### WHAT IS BEING ASKED:
When you reach the line that contains "O -1.163 5.761 16.293" in the data below, start reproducing lines exactly, and stop after the line that contains "Films of Si2CGe".

(Collected data entries)
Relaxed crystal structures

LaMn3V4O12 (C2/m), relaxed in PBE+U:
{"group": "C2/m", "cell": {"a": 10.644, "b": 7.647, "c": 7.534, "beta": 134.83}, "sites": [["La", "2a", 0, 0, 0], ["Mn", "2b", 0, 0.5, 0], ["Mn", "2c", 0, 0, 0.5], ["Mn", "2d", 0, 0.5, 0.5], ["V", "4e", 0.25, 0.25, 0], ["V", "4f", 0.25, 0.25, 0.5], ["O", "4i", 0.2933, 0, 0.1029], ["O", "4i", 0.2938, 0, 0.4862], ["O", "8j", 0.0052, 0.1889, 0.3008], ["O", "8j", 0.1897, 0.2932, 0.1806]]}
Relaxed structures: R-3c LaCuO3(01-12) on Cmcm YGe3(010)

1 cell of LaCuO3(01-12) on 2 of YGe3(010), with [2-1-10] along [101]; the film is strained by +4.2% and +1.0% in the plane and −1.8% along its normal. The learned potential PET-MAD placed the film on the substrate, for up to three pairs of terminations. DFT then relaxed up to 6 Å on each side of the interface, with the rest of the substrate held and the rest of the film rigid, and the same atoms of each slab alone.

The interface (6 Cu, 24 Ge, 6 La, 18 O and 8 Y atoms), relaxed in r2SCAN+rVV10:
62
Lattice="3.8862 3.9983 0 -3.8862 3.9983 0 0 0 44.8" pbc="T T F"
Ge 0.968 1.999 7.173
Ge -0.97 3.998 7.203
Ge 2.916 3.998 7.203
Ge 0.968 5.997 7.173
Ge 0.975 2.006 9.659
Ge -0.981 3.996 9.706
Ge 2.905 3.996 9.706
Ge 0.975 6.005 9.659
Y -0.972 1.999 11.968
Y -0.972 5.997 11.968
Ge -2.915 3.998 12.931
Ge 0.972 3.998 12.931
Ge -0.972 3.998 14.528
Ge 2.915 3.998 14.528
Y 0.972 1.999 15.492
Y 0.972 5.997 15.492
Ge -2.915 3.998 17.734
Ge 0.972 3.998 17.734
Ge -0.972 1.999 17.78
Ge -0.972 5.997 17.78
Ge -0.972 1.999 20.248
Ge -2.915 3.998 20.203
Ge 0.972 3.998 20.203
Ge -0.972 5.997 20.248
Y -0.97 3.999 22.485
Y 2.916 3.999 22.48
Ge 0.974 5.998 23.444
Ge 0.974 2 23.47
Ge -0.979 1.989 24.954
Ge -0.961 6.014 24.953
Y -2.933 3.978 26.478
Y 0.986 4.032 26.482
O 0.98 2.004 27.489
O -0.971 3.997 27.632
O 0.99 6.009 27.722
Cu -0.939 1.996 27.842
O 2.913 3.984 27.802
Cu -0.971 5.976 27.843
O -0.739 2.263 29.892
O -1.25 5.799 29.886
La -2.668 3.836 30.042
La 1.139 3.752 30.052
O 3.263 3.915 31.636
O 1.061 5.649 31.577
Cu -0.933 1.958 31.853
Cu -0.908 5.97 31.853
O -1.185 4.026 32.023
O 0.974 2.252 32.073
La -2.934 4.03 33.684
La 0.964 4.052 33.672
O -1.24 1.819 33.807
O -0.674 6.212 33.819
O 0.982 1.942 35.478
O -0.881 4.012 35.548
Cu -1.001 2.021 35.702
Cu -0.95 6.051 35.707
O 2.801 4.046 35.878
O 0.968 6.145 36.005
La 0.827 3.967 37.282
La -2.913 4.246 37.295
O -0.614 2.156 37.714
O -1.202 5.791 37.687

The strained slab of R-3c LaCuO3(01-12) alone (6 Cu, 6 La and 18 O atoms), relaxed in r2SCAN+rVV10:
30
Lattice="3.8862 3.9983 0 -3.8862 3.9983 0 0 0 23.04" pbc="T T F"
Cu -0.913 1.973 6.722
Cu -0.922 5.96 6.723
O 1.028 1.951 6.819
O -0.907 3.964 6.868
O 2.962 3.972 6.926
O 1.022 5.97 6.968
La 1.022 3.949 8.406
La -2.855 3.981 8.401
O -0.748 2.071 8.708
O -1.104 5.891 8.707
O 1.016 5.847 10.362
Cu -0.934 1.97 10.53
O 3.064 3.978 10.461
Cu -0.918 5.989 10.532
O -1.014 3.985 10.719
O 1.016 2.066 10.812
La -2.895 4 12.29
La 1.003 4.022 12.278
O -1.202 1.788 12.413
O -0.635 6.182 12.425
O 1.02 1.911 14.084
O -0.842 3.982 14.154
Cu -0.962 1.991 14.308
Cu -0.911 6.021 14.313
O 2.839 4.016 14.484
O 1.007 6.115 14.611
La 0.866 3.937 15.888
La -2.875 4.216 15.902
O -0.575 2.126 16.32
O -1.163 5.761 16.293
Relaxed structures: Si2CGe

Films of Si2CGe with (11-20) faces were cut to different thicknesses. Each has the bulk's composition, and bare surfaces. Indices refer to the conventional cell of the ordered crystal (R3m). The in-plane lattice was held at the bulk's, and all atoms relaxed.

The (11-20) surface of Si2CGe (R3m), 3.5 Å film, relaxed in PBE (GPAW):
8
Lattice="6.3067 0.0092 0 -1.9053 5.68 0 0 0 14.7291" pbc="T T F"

### REPLY:
O -1.163 5.761 16.293
Relaxed structures: Si2CGe

Films of Si2CGe with (11-20) faces were cut to different thicknesses. Each has the bulk's composition, and bare surfaces. Indices refer to the conventional cell of the ordered crystal (R3m). The in-plane lattice was held at the bulk's, and all atoms relaxed.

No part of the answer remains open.